"Cooper connects Angélique’s fate with the wide world of Atlantic, American, and Canadian slavery, and with the intimate world of the household where Angélique worked. An enthralling and important tale."
—Natalie Zemon Davis, author of The Return of Martin Guerre
"As rigorous scholarly research, Cooper examines trial transcripts, private letters, and other New World correspondence to produce an academic coup. Her book offers a new perspective on Canadian slavery, altering the image of ourselves as benign: 'Slavery was as Canadian as it was American or West Indian.' As a dramatic re-telling of one slave woman's life of oppression, The Hanging of Angélique reaffirms and extends the feminist slogan that the personal is political. . . . [Told] in the decisive language of an historian and with a sense of urgency befitting a poet."
—Montreal Review of Books
During the night of April 10, 1734, Montréal burned. Marie-Joseph Angélique, a twenty-nine-year-old slave, was arrested, tried, and found guilty of starting the blaze that consumed forty-six buildings. Suspecting that she had not acted alone and angered that she had maintained her innocence, Angélique's condemners tortured her after the trial. She confessed but named no accomplices. Before Angélique was hanged, she was paraded through the city. Afterward, her corpse was burned. Angélique, who had been born in Portugal, faded into the shadows of Canadian history, vaguely remembered as the alleged arsonist behind an early catastrophic fire.

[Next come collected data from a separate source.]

Neural-network predictions for materials that may not exist:

Within ML-DFT-r2SCAN, orthorhombic Mn₁₃C₅N₂ (space group Pnnm) is found to have a formation energy per atom of -0.1 eV atom⁻¹.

# Properties predicted by machine learning for known or invented materials (not first-principles results)

| compound | symmetry | functional | resistivity times mean free path along best axis [×10⁻¹⁶ Ω m²] |
|---|---|---|---|
| W₅Ru | Amm2, No. 38 | ML-r²SCAN | 9.0 |
| GaPd₃B | Cc, No. 9 | ML-r²SCAN | 13.4 |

Compound & Theory & Remark & Conduction-band edge of the second layer above that of the first layer [eV] \\
\hline
Sr0.5Pb0.5SnO3/LaAl0.25Lu0.75O3 on KNbO3(001) & an ML model of a dielectric-dependent hybrid with spin–orbit coupling & this method failed a lab check & 3.09 \\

Predictions of a model fitted to DFT for real and hypothetical materials (not first-principles results).

[ML-DFT-r2SCAN] (100) Al2SrO2 surface [I41/amd, no. 141], from the bulk band edges: IP = 3.31 eV
[ML-DFT-HSE06] zirconia (ZrO2) [Pbca, no. 61], zirconium self-interstitial (Zr_i) (remark: further charges may be stable): charge-state transition level (+1/0) referenced to the VBM = 4.14 eV
[ML-DFT-r2SCAN] Al16Ni3Sc4 [P4/mmm, no. 123]: bare plasma frequency ωpl = 3.15 eV
[ML-DFT-r2SCAN] amorphous Co75B13Nb12 (remark: a learned potential made the glass): mass density ρm = 8.59 g cm⁻³
[an ML model of a dielectric-dependent hybrid + spin-orbit coupling] NaNbO3/SrTiO3 interface, (001) orientation, at the in-plane lattice constant of LaScO3 (remark: this method failed a lab check): ΔEv (first layer relative to the second layer) = -0.11 eV
[ML-r2SCAN+rVV10] bilayer TaHf (remark: this method failed a lab check): separation work = 0.400 J m-2
[ML-DFT-r2SCAN] (111) ZrLiSb surface [P4/nmm, no. 129]: vacuum work function = 3.68 eV
[ML-DFT-r2SCAN] (010) Mn2Ti6Hf surface [C2/m, no. 12]: surface energy per unit area = 2.03 J m-2
[ML-r2SCAN+rVV10] a-As0.38Sb0.19Te0.43 (remark: a learned potential made the glass): mass density ρm = 5.56 g cm⁻³
[ML-DFT-r2SCAN] Ga2Ti21Ba2 [P-4m2, no. 115]: elastic shear modulus = 28.8 GPa
[ML-DFT-r2SCAN] HfRhAs [P63mc]: formation energy = -0.99 eV per atom
[ML-r2SCAN+rVV10] Rb2CeP2S7 [C2]: electron band mass = 30 m₀
[ML-DFT-r2SCAN] WCo3N4 [Pmn21, no. 31]: formation energy = -0.12 eV per atom
[ML-r2SCAN+rVV10] AuSmSrSb [F-43m, no. 216] (remark: 4f levels left out): predicted bandgap = 0.00 eV
[ML-DFT-r2SCAN] B2S3 [I-42d]: formation energy = -0.46 eV per atom
[ML-DFT-HSE06] Al2PAs [I-42d, no. 122]: high-frequency dielectric constant ε∞ = 7.76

# Learned estimates of DFT results for known or invented materials (not calculations)

When a neutral O vacancy in RbGaAs2O7 (P-1) (O-rich) is calculated with ML-DFT-r2SCAN, the formation energy E_f is 2.07 eV.
We ran ML-r2SCANh on Cs2Sr(CO3)2 (R-3m) and found that its formation enthalpy is -2.17 eV/atom.
When amorphous Si64Cu36 oxide is calculated with ML-DFT-r2SCAN (remark: a learned potential made the glass), the DC dielectric constant is 5.59.
We ran ML-r2SCAN+rVV10 with HSE06 band edges on F at the Te position in KCuTe (#62) (remark: further charges may be stable) and found that its (+1/0) defect level above the top of the valence band is 0.95 eV.
We ran ML-DFT-r2SCAN on KMo2O5 (P-1) and found that its plasma energy is 1.56 eV.
When glassy 58.7Ga₂O₃·25.4ZnO·15.9GeO₂ is calculated with ML-DFT-r2SCAN (remark: a learned potential made the glass), the DC dielectric constant is 11.2.
When the (010) surface of LuSn7O16 (Immm) is calculated with ML-DFT-r2SCAN, the E_surf is 1.14 J m⁻².
When C₁₅H₁₅F₃N₂O₂S (#2) is calculated with ML-r2SCAN and HSE06, the ε(0) is 3.69.
We ran ML-DFT-r2SCAN on Ca₂Si₂AsP₃ (#5) and found that its ε(0) is 16.6.
We ran ML-DFT-r2SCAN on Zr3Ti8NbN10 (C2/m) and found that its shear modulus of elasticity is 152 GPa.
When the junction between BaZr₀.₂₅Ti₀.₇₅O₃ and Ba₀.₅Pb₀.₅SnO₃ on NdScO₃(001) is calculated with an ML model of a dielectric-dependent hybrid with spin–orbit coupling (remark: this method failed a lab check), the conduction band discontinuity ΔE_c (positive if higher in Ba₀.₅Pb₀.₅SnO₃) is -0.27 eV.
When Ca₄Y₃In₃SO₁₆ (#82) is calculated with ML-DFT-r2SCAN, the valence-band hole effective mass is 4.9 mₑ.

Estimates, from a fitted model

Columns: ML-estimated lattice parameter a [ångströms]; ML-estimated characteristic Debye temperature [K]; ML-estimated enthalpy of formation ΔH_f [eV/atom]; ML-estimated highest optical mode frequency [wavenumbers]
Ba₂ScTe₄Au [No. 123]: 6.04 174 -1.44 210
Zn₃HgO [No. 221]: 4.29 193 -0.44 300
Nd₃AgGeSe₇ [No. 173]: 10.2 227 -1.49 260
PrSiPd₃ [No. 221]: 4.46 245 -0.89 320
KEuTe2 [R-3m]: 4.76 153 -1.53 140
NiC₀.₉₆Al₀.₀₄O₃ [No. 167]: 4.73 627 -1.52 1400
NdBi2SbO7 [Fd-3m]: 9.3 343 -2.00 720
HfMoSe2O9 [I41/a]: 8.1 302 -1.85 980
CeCu₂.₂Si₁.₂₈S₀.₇₂ [No. 139]: 4.32 325 -0.76 400
CeNi₂Pd₂B [No. 191]: 4.59 329 -0.57 530
LaInI2 [Fm-3m]: 8.1 141 -1.32 130
Ce₀.₃₂Zr₁.₆₈Sb [No. 139]: 8.7 257 -0.88 250
VCo₄Bi₂ [No. 140]: 8.1 213 0.02 310
La3Fe2B2N3 [I4/mmm]: 3.80 363 -1.12 870
Cu₃Pt₀.₀₀₃Pd₀.₀₁₇N [No. 221]: 3.93 320 0.19 640
Dy₃InB [No. 221]: 4.66 240 -0.46 370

## zinc orthovanadate [P-1]
ML-r2SCAN, quasi-harmonic to first order results
mean linear thermal expansion at 300 K by r2SCAN: 7.3 10⁻⁶/K

## Cu1 S4 Sc2 [Fd-3m]
ML-r2SCAN, quasi-harmonic to first order results
mean linear thermal expansion at 300 K by r2SCAN: 10.0 10⁻⁶/K

## Pt1 Te2 Y6 [I-42m]
ML-DFT-r2SCAN results
mean linear thermal expansion at 300 K: 12.8 ppm/K

## Au6 Ga2 Ir7 Pr1 Ti6 [P-62m]
ML-r2SCAN, quasi-harmonic to first order results
mean linear thermal expansion at 300 K by r2SCAN: 9.4 10⁻⁶/K

## Ga2 Ge1 Sb1 [I-42d]
ML-r2SCAN, quasi-harmonic to first order results
mean linear thermal expansion at 300 K by r2SCAN: 8.1 10⁻⁶/K

## Sr5Cr4Si6 [Immm]
ML-DFT-r2SCAN results
mean linear thermal expansion at 300 K: 13.6 ppm/K

## Al1 Hf5 N4 [I4/m]
ML-DFT-r2SCAN results
mean linear thermal expansion at 300 K: 6.9 ppm/K

## Ir2 Pd1 Zr4 [I4/mmm]
ML-r2SCAN, quasi-harmonic to first order results
mean linear thermal expansion at 300 K by r2SCAN: 8.0 10⁻⁶/K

Fr6Na3Bi2As3S17 (space group I-42m) by ML-HSE06 => estimated E$_{gap}$ 2.74 eV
Properties predicted by machine learning for known or invented materials (not first-principles results):

Formula & Space group & Functional & Estimated band gap Eg [eV] \\
\hline
Y8Sc18SnN27 & No. 164 & ML-r²SCAN & 0.00 \\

crystal	space group	method	total IR intensity [km/mol]
Be$_3$FeO$_4$	#13	ML-r²SCAN+U and HSE06	6265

Estimates, from a fitted model

Students should remember that Cd5RhY has an ML-estimated Debye θ of 273 K.
At room temperature, BaTe0.8Hf0.2O3 has an ML-estimated band gap of 3.6 eV.
Ga1.8Cu0.2Se2.95: ML-estimated thermal conductivity λ = 1.7 W/m·K
The room-temperature ML-estimated transverse sound velocity v_T in Cd0.07In0.97Te0.03As0.93 is 2.13 km s⁻¹.
Hi all, just a reminder that the ML-estimated elastic constant C11 of LaSc is 61 GPa.
Answer: the room-temperature ML-estimated coefficient of thermal conductivity of F6MoZn is 1.81 W/(m K).
AlCoInMn exhibits an ML-estimated incompressibility of 118 GPa.
Likewise, S4SiTi3 possesses an ML-estimated incompressibility of 113 GPa.
We study Bi0.05Sb0.95, whose ML-estimated elastic constant C33 is 46.1 GPa.
Exercise 4. Use the fact that the ML-estimated hardness of Bi3O12Sc5 is 7.5 GPa.
We study ClGaO, whose ML-estimated thermal conductivity is 7.5 W m⁻¹ K⁻¹.
Near room temperature, the ML-estimated Vickers hardness H_V of Er2O13Pb3Zr2 is 7.2 GPa.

A fitted model's guesses for possibly hypothetical materials (not simulated directly)

[ML-HSE06+SOC] In0.8125Al0.1875As0.4375P0.5625–In0.8125Ga0.1875As0.625P0.375 heterointerface, coherently strained to (001)-oriented InP (remark: this method failed a lab check): conduction band discontinuity ΔE_c (positive if higher in In0.8125Ga0.1875As0.625P0.375) = -0.31 eV
[ML-r2SCAN] Ta7Al8Si17Ir2W in C2/m: E_f = -0.38 eV atom⁻¹
[ML-r2SCAN+rVV10] Cs2SiTe3 in C2/m, (11-1) surface: surface energy σ = 0.20 J m-2
[ML-r2SCAN with hybrid band edges] 4H-SiC with a Nb0.6Si0.4O2.3 overlayer (remark: a learned potential made the glass; this method failed a lab check): conduction band discontinuity ΔE_c (positive if higher in Nb0.6Si0.4O2.3) = 0.26 eV
[ML-r2SCAN+rVV10 with HSE06 band edges] orthorhombic HfP2S6 in Fdd2, no. 43, fluorine replacing sulfur (F_{S}) (remark: further charges may be stable): ε(0/-) − E_v = 1.69 eV
[ML-r2SCAN with HSE06 band edges] monoclinic Al2O7Ti2 in C2/m, no. 12, vacancy on the titanium sublattice (V_{Ti}), at the allowed chemical potentials that minimize its formation energy (remark: further charges may be stable): E_form (E_F at midgap) = 5.88 eV
[ML-r2SCAN+rVV10] tetragonal OTlZn in I4/mmm, no. 139: E_f = -0.84 eV atom⁻¹
[ML-r2SCAN+D3] amorphous As43S37Sb20 (remark: a learned potential made the glass): predicted electronic band gap ignoring tail states = 1.51 eV
[ML-r2SCAN+rVV10 with HSE06 band edges] tetragonal Mg2SeTe in P-4m2, no. 115, antisite selenium on the magnesium sublattice (Se_{Mg}) (remark: further charges may be stable): ε(0/-) − E_v = 1.88 eV
[ML-r2SCAN with HSE06 band edges] cubic boron monophosphide in F-43m, no. 216, silicon replacing phosphorus (Si_{P}), at the allowed chemical potentials that minimize its formation energy (remark: further charges may be stable): E_form (E_F at midgap) = 0.80 eV
[ML-r2SCAN+rVV10 with HSE06 band edges] fcc copper (111)/orthorhombic lanthanum yttrium oxide (001) (remark: this method failed a lab check): barrier height Φ_Bn = 3.14 eV
[ML-r2SCAN+rVV10 with HSE06 band edges] Fm-3m LiI(110) on Imma Zn2SnO4(100) [spinel (110)], fit 2: valence band discontinuity ΔE_v (positive if higher in LiI) = 1.43 eV
[ML-r2SCAN with HSE06 band edges] TaSn2–InGaP2 (001) interface (remark: this method failed a lab check): barrier height Φ_Bn = 0.96 eV
[ML-r2SCAN+rVV10] orthorhombic Cs2I18NiSc7 in P222_1, no. 17: incompressibility = 16.7 GPa
[ML-r2SCAN+rVV10] tetragonal Br4F7K3SnSrTe in P4/nmm, no. 129: incompressibility = 27.0 GPa
[ML-HSE06] TiVN2 in P4/mmm: predicted electronic band gap = 0.00 eV
[ML-HSE06] monoclinic MgN3PaSr in Cc, no. 9: ε(0) = 20.8
[ML-r2SCAN+rVV10] amorphous Fe45La45Zr10 oxide (remark: a learned potential made the glass): density = 5.84 g/cm^3
[ML-r2SCAN+rVV10] Tm9Ta3In3Mo3N7 in Cm: E_f = -1.23 eV atom⁻¹
[ML-r2SCAN] triclinic Au3Sb4Th3 in P1, no. 1: E_f = -0.86 eV atom⁻¹
[ML-r2SCAN, quasi-harmonic to first order] P4Ni4Si7 in I4/mmm: mean linear thermal expansion coefficient at 300 K from r2SCAN = 8.3 ×10⁻⁶ K⁻¹
[ML-r2SCAN] orthorhombic AlNO4Ti2 in Cmcm, no. 63: incompressibility = 206 GPa
[ML-r2SCAN+rVV10] tetragonal In4PtZn in I4/mcm, no. 140: predicted electronic band gap = 0.00 eV
[ML-HSE06] amorphous MgO-Al2O3-TiO2-GeO2 (molar ratio 45.3:16.3:19.8:18.6) (remark: a learned potential made the glass): predicted E_g (with band tails) = 4.67 eV
[ML-r2SCAN] (100) orthorhombic Ba2F3I surface in Cmcm, no. 63, from the bulk band edges: IP = 6.18 eV
[ML-r2SCAN+rVV10] Fd-3m Lu2Ti2O7(110) on P-3m1 CaCd2P2(10-11) (remark: this method failed a lab check): W_sep = 0.68 J m-2
[ML-r2SCAN+rVV10] monoclinic As2Se3Te3 in Pm, no. 6 (remark: without LO-TO splitting): highest-frequency Γ mode without LO–TO splitting = 254 cm⁻¹
[ML-r2SCAN+rVV10] amorphous Te43S36Ge12In9 (remark: a learned potential made the glass): ΔE_form = -0.16 eV atom⁻¹
[ML-r2SCAN+rVV10] I-42m Zr3GeO8(101) on Fdd2 TiP2S6(100) (remark: this method failed a lab check): W_sep = 0.64 J m-2
[ML-r2SCAN+rVV10 with HSE06 band edges] tetragonal InGaAs2 (100) [zincblende (110)]/tetragonal lanthanum oxyfluoride (101) junction: valence band discontinuity ΔE_v (positive if higher in InGaAs2) = 3.12 eV
[ML-r2SCAN] KAlSe2 in I-42d, neutral K vacancy, K-rich: formation enthalpy = 3.67 eV
[ML-r2SCAN] tetragonal MgO2Zr in P4/mmm, no. 123: predicted electronic band gap = 0.00 eV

The result of fifteen years of research, The Hanging of Angélique
vividly tells the story of this strong-willed woman. Afua Cooper draws on extensive trial records that offer, in Angélique's own words, a detailed portrait of her life and a sense of what slavery was like in Canada at the time. Predating other first-person accounts by more than forty years, these records constitute what is arguably the oldest slave narrative in the New World.
Cooper sheds new light on the largely misunderstood or ignored history of slavery in Canada. She refutes the myth that Canada was a haven at the end of the Underground Railroad. Cooper also provides a context for Canada in the larger picture of transatlantic slavery while re-creating the tragic life of one woman who refused to accept bondage.